In this theoretical example, let’s assume Tom is creating active full backups every Saturday and creates incremental backups on Monday through Friday. And let’s say Harry is creating synthetic full backups every Saturday. Also, because Harry doesn’t have to use resources from the source to create new backups, he also decides to create synthetic full backups on Wednesdays as well, with incremental backups being taken on Monday, Tuesday, Thursday, and Friday.
If both Tom and Harry suffer a data disaster on Friday, then to recover his data Tom has to spend time assembling a full backup from his previous active full backup the previous Saturday as well as his incremental backups that were made on Monday through Thursday. But Harry only has to use his synthetic full backup from Wednesday and his incremental backup from Thursday. Harry will be able to recover his data faster because he has less data to reassemble in order to recover it.
Of course, synthetic full backups do have the potential downside of placing most of the resource usage on the backup repository, so it’s not a good method to use if your backup repository is in frequent use or it’s slow, since either will cause backups and restoring data to take more time.

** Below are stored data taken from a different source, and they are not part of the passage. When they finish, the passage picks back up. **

Calculated properties

formula; symmetry; theory; B0 [GPa]; elastic shear modulus [GPa]; elastic modulus (E) [GPa]
BaRhIn2; Cmcm, orthorhombic; r2SCAN+rVV10; 50; 26; 66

Simulation summary

We ran Boltzmann equation in PBEsol on Zn<sub>2</sub>NCl in Pna2<sub>1</sub> (temperature: 300) and found that its mean width of the phonons, as a share of their frequency, at 300 K by the Boltzmann equation in PBEsol is 10.80 %.
When Mg<sub>3</sub>NiO<sub>4</sub> in Pm-3m (temperature: 300, grain: 20) is calculated with Boltzmann equation in PBEsol, the mean width of the phonons, as a share of their frequency, at 300 K by the Boltzmann equation in PBEsol is 0.80 % and the share of the lattice thermal conductivity that is tunnelling between modes at 300 K by the Boltzmann equation in PBEsol is 1.00 %.
We ran Boltzmann equation in PBEsol on BiZrRuO<sub>6</sub> in P312 (temperature: 300) and found that its mean width of the phonons, as a share of their frequency, at 300 K by the Boltzmann equation in PBEsol is 2.35 % and its share of the lattice thermal conductivity that is tunnelling between modes at 300 K by the Boltzmann equation in PBEsol is 9.39 %.
When orthorhombic nickel orthoarsenate (temperature: 300, grain: 50) is calculated with Boltzmann equation in PBEsol, the mean width of the phonons, as a share of their frequency, at 300 K by the Boltzmann equation in PBEsol is 1.40 % and the share of the lattice thermal conductivity that is tunnelling between modes at 300 K by the Boltzmann equation in PBEsol is 3.00 %.
When Rb3SeS2 in P-62m (temperature: 300) is calculated with Boltzmann equation in PBEsol, the mean width of the phonons, as a share of their frequency, at 300 K by the Boltzmann equation in PBEsol is 15.75 %.
We ran Boltzmann equation in PBEsol on LiMgPdSn-type TiFeCoAl (temperature: 300) and found that its mean width of the phonons, as a share of their frequency, at 300 K by the Boltzmann equation in PBEsol is 0.20 % and its share of the lattice thermal conductivity that is tunnelling between modes at 300 K by the Boltzmann equation in PBEsol is 0.00 %.
When LaBiSe in P4/nmm (temperature: 300, grain: 20) is calculated with Boltzmann equation in PBEsol, the mean width of the phonons, as a share of their frequency, at 300 K by the Boltzmann equation in PBEsol is 1.48 % and the share of the lattice thermal conductivity that is tunnelling between modes at 300 K by the Boltzmann equation in PBEsol is 2.07 %.
We ran Boltzmann equation in PBEsol on BaLaSmCuO<sub>5</sub> in Cmmm (temperature: 300) and found that its mean width of the phonons, as a share of their frequency, at 300 K by the Boltzmann equation in PBEsol is 3.40 % and its share of the lattice thermal conductivity that is tunnelling between modes at 300 K by the Boltzmann equation in PBEsol is 16.94 %.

HSE06 run on MgO, N interstitial, net charge -1 e finished: d(N–Mg) for the 4th nearest Mg atom = 2.20 Å, N–Mg stretching force constant for the 4th nearest Mg atom = 0.9 eV/Å²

Simulation summary

LiNCO in R-3 was studied in PET-MAD-S 1.6 (machine-learned potential), where its V/N equals 13.3 Å3/atom.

Simulation summary

GGA-PBEsol run on Sc3SiC (Pm-3m) finished: E_f = -0.75 eV per atom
First-principles data

rev-vdW-DF2 gives Br adatom on Mo(110) already carrying 10.7 O atoms/nm² (1.12 nm² surface supercell) (remark: the layer has a lower arrangement that the search missed) a shortest interfacial Br–Mo bond, adsorbate Br to surface Mo of 2.68 Å.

DFT results

Formula; Case; Method; Remark; C_Q(⁷¹Ga) [MHz]; Quadrupole asymmetry parameter η
amorphous InGaZnO4 generated with a cooling rate of 3 K/ps; "Ga atom (bonded to 4 O; to 5 O without the defect; 3.74 Å from the defect) at an O vacancy holding one H (charge +1; as H on metal; the missing O was bonded to 2 Ga and 2 Zn; nearest metals Zn at 1.6 Å, Zn at 2.2 Å, Ga at 2.3 Å, Ga at 2.6 Å and Ga at 3.5 Å)"; r²SCAN; "such values missed their lab check; a learned potential made the glass; the sign means little, as η is near 1"; -16.5; 0.94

First-principles data

We ran GW (G0W0@PBEsol) on antifluorite sodium sulfide ((001) biaxial strain, ε = -2%) and found that its theoretical smallest direct gap is 4.309 eV.
When LiBeAs in P4/nmm (on the lattice of LiBeP) is calculated with DFT (LDA), the theoretical smallest direct gap is 1.328 eV.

{"formula": "rhombohedral boron carbide", "xc": "HSE06", "unit cell dimension c [Å]": 12.031, "measured": "a = 5.597, c = 12.072 Å (powder XRD)"}
{"formula": "boron sulfide-I", "xc": "r2SCAN", "unit cell dimension c [Å]": 19.062}
{"formula": "otavite (cadmium carbonate)", "sg": "R-3c", "xc": "r2SCAN", "unit cell dimension c [Å]": 16.310, "measured": "a = 4.923, c = 16.287 Å (calcite type)"}
{"formula": "tetragonal Sm2Ti2O5S2", "sg": "I4/mmm", "xc": "PBE", "unit cell dimension c [Å]": 23.231, "measured": "a = 3.819, c = 22.964 Å (diffraction)"}
{"formula": "2H-gallium(II) sulfide", "xc": "r2SCAN", "unit cell dimension c [Å]": 16.071, "measured": "c = 15.5 Å (hexagonal)"}
{"formula": "C14 HfAl2", "sg": "P63/mmc", "xc": "HSE06", "unit cell dimension c [Å]": 8.615, "measured": "a = 5.25, c = 8.68 Å"}
{"formula": "tetragonal RhGa3", "sg": "P4_2/mnm", "xc": "r2SCAN", "unit cell dimension c [Å]": 6.593, "measured": "a = 6.481, c = 6.527 Å (powder XRD)"}
{"formula": "chalcopyrite AgGaS2", "sg": "I-42d", "xc": "r2SCAN", "unit cell dimension c [Å]": 10.392, "measured": "a = 5.763, c = 10.313 Å (single crystal, 298 K, X-ray diffraction)"}
{"formula": "hexagonal niobium disilicide", "xc": "PBEsol", "unit cell dimension c [Å]": 6.576, "measured": "a = 4.805, c = 6.603 Å (single crystal, single-crystal X-ray diffraction)"}
{"formula": "Mn5Si3-type Y5Si3", "xc": "r2SCAN", "unit cell dimension c [Å]": 6.400, "measured": "a = 8.429, c = 6.352 Å (Mn5Si3 type)"}
{"formula": "hexagonal Laves phase zirconium dialuminide", "xc": "PBEsol", "unit cell dimension c [Å]": 8.699, "measured": "a = 5.282, c = 8.748 Å (Zn2Mg type)"}
{"formula": "tetragonal ErAu2", "sg": "I4/mmm", "xc": "r2SCAN", "unit cell dimension c [Å]": 8.932, "measured": "a = 3.662, c = 8.92 Å (MoSi2 type)"}
{"formula": "3R-zirconium dichloride", "sg": "R3m", "xc": "PBEsol", "unit cell dimension c [Å]": 20.642, "measured": "a = 3.382, c = 19.378 Å (3-layer polytype, single crystal, single-crystal X-ray diffraction)"}
{"formula": "hexagonal lanthanum oxide", "sg": "P-3m1", "xc": "r2SCAN", "unit cell dimension c [Å]": 6.119, "measured": "a = 3.95, c = 6.15 Å (La2O3 type)"}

This also applies if you’re using a data deduplication appliance as your backup repository since such appliances are typically optimized to write data instead of reading data. And synthetic backups require reading the data from your previous synthetic full backup and incremental backups to create an updated synthetic full backup.

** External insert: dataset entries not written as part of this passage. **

{"compound": "Cs2AgInCl6 double perovskite", "method": "PBEsol", "calculated Eg [eV]": 0.78}
{"compound": "CsRb(010) slab", "space_group": "P21/m", "system": "12.6 Å thick", "method": "PBEsol", "mean NN distance [Å]": 4.971, "film thickness t from the outermost nuclear positions [Å]": 8.471, "minimum interatomic distance [Å]": 4.961}
{"compound": "LiAg", "system": "(110) film, about 11 Å thick, with Mn for the outermost Li", "method": "PBEsol", "WF [eV]": 4.07}
{"compound": "alpha-SnO", "system": "nanosheet, number of layers: 2", "experimental value": "SnO (P4/nmm): ionisation energy = 4.65 eV (film, p-type, measured in air, photoelectron spectroscopy in air)", "method": "rev-vdW-DF2", "VBM depth below vacuum [eV]": 4.77}
{"compound": "clinoenstatite-type MgGeO3", "experimental value": "volume = 10.88 Å³/atom (293 K, diffraction)", "method": "rigid-ion Morse (force field)", "cell volume per atom [Å3/atom]": 11.6}
{"compound": "IrPtGeSi(100) slab", "space_group": "Pmn21", "system": "3.6 Å thick", "method": "optB88-vdW", "DOS within ~0.2 eV of EF [states/eV per atom]": 0.474}
{"compound": "δ′-Ti2N", "system": "neutral nitrogen vacancy, 30-atom supercell, Ti-rich conditions", "method": "PBEsol", "defect formation energy [eV]": 0.53}
{"compound": "Re3MoO12", "space_group": "P4/mmm", "system": "neutral oxygen vacancy (site 4 of 4), 32 atoms per supercell", "method": "r2SCAN+rVV10", "DOS within ~0.4 eV of EF [states/eV per atom]": 0.256}
{"compound": "Pb2SnSeTe2", "space_group": "P-3m1", "system": "(10-10) surface, 11.8 Å film", "method": "LDA", "VBM depth below vacuum [eV]": 4.59}
{"compound": "MoGe2(010) slab", "space_group": "Pnma", "system": "7.0 Å thick", "method": "PBEsol", "remark": "doubtful: it includes the strain energy of another functional's geometry", "γ_surf [J/m^2]": 2.00}
{"compound": "S-phase MgCuAl2(001) slab", "system": "3.5 Å thick", "method": "PBEsol", "WF [eV]": 4.11}
{"compound": "bcc In", "experimental value": "In (I4/mmm): volume = 25.49 Å³/atom (diffraction)", "method": "PBE", "cell volume per atom [Å3/atom]": 27.3}
{"compound": "half-Heusler HfNiPb", "method": "PBEsol", "calculated Eg [eV]": 0.24}
{"compound": "α-quartz SiO2(0001) slab", "space_group": "P3221", "system": "9.2 Å thick", "experimental value": "SiO2 (phase not stated): electron affinity = 0.9 eV", "method": "HSEsol", "EA [eV]": 4.50}
{"compound": "cubic LaH2(110) slab", "system": "7.9 Å thick", "method": "revPBE+D3(BJ)", "γ_surf [J/m^2]": 1.20}
{"compound": "Ba2SrCl6", "space_group": "P-62m", "method": "PBE+D4", "electron effective mass [mₑ]": 0.57}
Calculated properties

With transition-state theory on r2SCAN+rVV10 (no better than guessing on published processes), we obtain for the initial uptake of HfCl4 after the inhibitor thiophene (100 Pa; a layer with a one-molecule gap in each cell wherever it stays) on clean W(110) vs. a-Si$_3$N$_4$, σ(NH$_2$) = 4.3 nm⁻², σ(NH) = 4.3 nm⁻² (P$_{prec}$ = 10 Pa) (remark: this method missed its lab check on sticking probabilities; first steps on ideal surfaces, not a film's selectivity; one patch of a glass that a learned potential made; the slab has a lower form; this approach missed its lab check on selectivity; uptake on Si3N4 may be too high; uptake on W(110) may be too high) a log10 of the W(110)/Si$_3$N$_4$ uptake rate ratio at 150 °C of 0.0, a log10 of the W(110)/Si$_3$N$_4$ uptake rate ratio at 250 °C of 0.0 and a log10 of the W(110)/Si$_3$N$_4$ uptake rate ratio at 350 °C of 0.0.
| Crystal | Space group | Method | Result |
|---|---|---|---|
| Hf3AlLaSr5Ge2O18 | Cm | r2SCAN meta-GGA | net magnetization 0.00 μ_B/atom |
| ScAuO2 | P6_3/mmc | r2SCAN meta-GGA | enthalpy of formation -2.43 eV per atom |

But if you live in a world where your virtual machine is hosted on a source that commonly sees a high percentage of resource usage from other virtual machines it hosts, they’re worth your time to set up and see if they work for you.

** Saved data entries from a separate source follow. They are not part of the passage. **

Q: What does DFT (r2SCAN) give for an O atom (neighbours Ga at 1.87 Å (which has 3 O), Zn at 2.04 Å (4 O), In at 2.18 Å (5 O), In at 2.29 Å (6 O); 3.25 Å from the defect) at an O vacancy (charge 0; the missing O was bonded to 1 In and 2 Ga; nearest metals Ga at 1.7 Å, In at 2.0 Å, Ga at 2.1 Å, Ga at 3.0 Å and Zn at 3.3 Å) in InGaZnO4 (amorphous, quench rate = 270 K/ps) (remark: not checked against measurements; a learned potential made the glass; with the core hole its sign may differ)?
A: The initial-state chemical shift of the O 1s binding energy from its mean in the defect-free film is -0.29 eV and the O 1s binding energy shift in the initial-state approximation, relative to the same atom without the defect is -0.40 eV.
crystal & system & functional & remark & result \\
\hline
gaseous FeBr2(CO)2 & name: dibromodicarbonyliron & ωB97M-V//ωB97X-D3(BJ) & - & triplet–quintet electronic energy gap, E(triplet) − E(quintet) 0.47 eV \\
α-cristobalite SiO$_2$(101) terminated by 4.9 non-geminal single silanol groups per nm² & reaction O-SiH(NMe2)2* → O-SiH2(NMe2)* + MeN=CH2 (β-hydride elimination; following O-H* + SiH(NMe2)3 → O-SiH(NMe2)2* + HNMe2; the grafted Si is bonded to one O of the surface), 1.63 nm² cell & transition-state theory on RPBE//r2SCAN+rVV10 & not checked against measurements; a lower path may exist & lg(k/s⁻¹) at 100 °C -25.2; lg(k/s⁻¹) at 200 °C -17.3; lg(k/s⁻¹) at 300 °C -12.1; lg(k/s⁻¹) at 400 °C -8.5 \\
the gas-phase dissociative ionization e⁻ + GeF2Br → GeFBr⁺ + F + 2 e⁻ & - & CCSD(T)//ωB97X-D3(BJ) & not checked against measurements & thermochemical reaction threshold ΔE(0 K) 13.52 eV \\
S substituting for Al at the Σ3 (112)[1-10] symmetric tilt grain boundary in CsCl-type IrAl & one solute atom per 0.88 nm² & PBEsol & not checked against measurements & minimum segregation energy over all sites, relative to a substitutional site in bulk IrAl (negative if bound) -1.38 eV \\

Forever Incremental Backup
One final method also worth considering is the forever-incremental backup. This method is something of a cross between an active full backup and a synthetic backup. Like both of them, an active full backup is required to begin, and then just like with a synthetic full backup, only incremental backups are taken afterward. But unlike a synthetic full backup, a full synthetic backup of the incremental backups is never assembled.
Instead, after each incremental backup is run, the data from that backup is divided into individual blocks, deduplicated, and given a unique reference number that’s kept track of via a recovery point. A recovery point is like a catalogue that keeps track of where each piece of data lives on your backup repository so that a complete backup of your source can be reassembled when you need it.
So, for a third time, let’s suppose you need to restore from your source after it failed on a Wednesday. Your backup repository will reference the recovery point you are restoring from, and then go to each individual block of data in the backup repository that’s referenced by the recovery point to reassemble your virtual machine.
Like synthetic backups, this has the benefit of not straining your source host or network traffic, but like active backups, it also has the benefit of not straining your backup repository at all until you absolutely need to restore your data. It also saves a lot more space than active and synthetic full backups since it never keeps data in incremental or synthetic backup files, but rather as deduplicated individual blocks.
Not every backup repository or software will offer this method, but for those that do, it might be the best of both worlds, depending on your needs.
There’s no one perfect solution for virtual machine backup. Like everything in life, there’s a value tradeoff to make and that means the way your IT infrastructure is used each day and your organization’s policies will largely determine which one is the best fit for you. This choice is up to you, but now you’re better equipped to make that choice.